In 2010, Goodell suspended Steelers quarterback Ben Roethlisberger for six games under the league’s personal conduct policy after he was accused — though not arrested or charged — with sexually assaulting a college student after a night of drinking in a bar in Milledgeville, Ga. Goodell, however, reduced Roethlisberger’s suspension to four games, writing in a letter to the Super Bowl-winning quarterback he could see Roethlisberger was “committed to making better decisions.” Steelers co-owner Art Rooney II accompanied Roethlisberger to his meeting with Goodell, and told ESPN he had been in contact with Goodell throughout the four-month process.

In light of Rice’s extremely lenient initial penalty (a two-game suspension), and the nine-game suspension Goodell leveled on Aldon Smith, my first thought after reading the report — other than “Bisciotti is scum” — was that the 49ers might feel as if the Ravens received preferential treatment. The 49ers were “bracing for” a Smith suspension of six to eight games, and many thought Smith’s penalty might be reduced a bit, due to the five games he spent away from the team while undergoing treatment at a substance abuse rehabilitation facility.

Whether or not Smith’s rehab should’ve counted as time served is irrelevant — I’ve seen both sides argued ad nauseam, and I don’t necessarily believe Smith or the 49ers should’ve benefitted just because he spent time at a facility during the regular season. The point here is that with the NFL cracking down on Smith after (and possibly in part because of) the laughable two-game suspension Rice received, the 49ers may not be in a mood to help the NFL clean up its public image by holding Ray McDonald out of action before they’re forced to do so — not by the NFL, but by the legal system.

If this is the case, it could be described as a “well, if they’re going to screw us anyway, we’ll get as much as we can from this player before the hammer drops” mindset.

The 49ers made a mistake in playing Smith just a few days after his DUI accident, but they probably figured they were “getting it right” (to use the NFL’s favorite phrase) by convincing Smith to take some time away from the team to work on his problems. And what did it get them? Neither the 49ers nor Smith deserve any awards for how they handled that situation, but it’s possible the organization sees things differently.

Granted, it’s not like the NFL has kept the 49ers down in recent years. Getting Super Bowl 50 at Levi’s Stadium was a big feather in Jed York’s fedora. But if they were ready for a maximum eight-game suspension for Smith, and got nine, just after Rice got two, and several owners think Goodell plays favorites with his golfing buddies (like Bisciotti), maybe the 49ers decided they were done doing what’s “right” for everyone else.
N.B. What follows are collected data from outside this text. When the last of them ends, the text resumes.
{"formula": "ordered InSb₀.₅As₀.₅", "sg": "P-4m2", "xc": "DFT (PBEsol)", "lattice constant a [Å]": 4.463, "lattice constant c [Å]": 6.298}
{"formula": "bcc tantalum", "case": "Zr substitutional, doped with 12.5% zirconium", "xc": "DFT (PBEsol)", "lattice constant a [Å]": 3.307, "mean distance between the dopant and its 8 nearest neighbours [Å]": 2.864, "relative change in volume per atom [%]": 2.310}
{"formula": "tantalum diselenide", "sg": "P6₃/mmc", "xc": "PBE+D3(BJ)", "lattice constant a [Å]": 3.426, "lattice constant c [Å]": 12.35, "ρ [g/cm^3]": 8.970, "average nearest-neighbor distance ⟨d_NN⟩ [Å]": 2.594, "average interlayer spacing [Å]": 6.173, "experimental value": "a = 3.43, c = 12.71 Å (2H), density = 8.66 g/cm³ (2H)"}
{"formula": "diniobium carbide", "sg": "Pnma", "xc": "DFT (PBEsol)", "lattice constant a [Å]": 10.86, "length of lattice vector b [Å]": 3.071, "lattice constant c [Å]": 4.946}
{"formula": "ordered Sc₀.₈In₀.₂N", "sg": "C2/m", "xc": "DFT (PBE)", "lattice constant a [Å]": 10.65, "length of lattice vector b [Å]": 3.225, "lattice constant c [Å]": 7.871}
{"formula": "NbV₃O₈", "sg": "C2/m", "xc": "DFT (PBEsol)", "lattice constant a [Å]": 9.206, "length of lattice vector b [Å]": 5.756, "lattice constant c [Å]": 4.616}
{"formula": "ordered Sn₀.₅Ge₀.₅P₂O₇", "sg": "P1", "case": "Si-on-P substitution (site 3 of 4), doped with 25% silicon", "xc": "DFT (PBE)", "lattice constant a [Å]": 5.029, "length of lattice vector b [Å]": 6.944, "lattice constant c [Å]": 8.556, "mean distance between the dopant and its 4 nearest neighbours [Å]": 1.629, "relative change in volume per atom [%]": 3.749}
{"formula": "Fe₂Pt₃PdNi₂", "sg": "Cmmm", "case": "Au-on-Pt substitution (next to 4 Fe, 4 Ni and 4 Pt), doped with 8.33% gold", "xc": "DFT (PBE)", "lattice constant a [Å]": 7.357, "length of lattice vector b [Å]": 7.713, "lattice constant c [Å]": 3.888, "mean distance between the dopant and its 12 nearest neighbours [Å]": 2.727, "relative change in volume per atom [%]": 0.485}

Or, it could be that McDonald is a valuable player who doesn’t have a problem with addiction, and the 49ers think he’s 100% innocent of any wrongdoing in his domestic violence case (or there isn’t enough evidence against him). But with the NFL levying all sorts of penalties seemingly at random, and teams penalizing players, then reinstating them, only to penalize them again (hello, Vikings), it seems like anything is possible in this sport. There have been several domestic violence incidents involving NFL players in 2014, but the way these cases have been so poorly handled reveals a leadership crisis that starts at Goodell and branches out to all 32 owners in some way, shape or form.

One last thing: with OTL reporting that the Ravens pushed hard for Rice to land in a diversionary program (PTI), something that rarely happens to those charged with felony domestic violence, one has to wonder what the 49ers are doing behind the scenes with law enforcement. The release of details from a May 24 incident at McDonald’s house yesterday was certainly curious.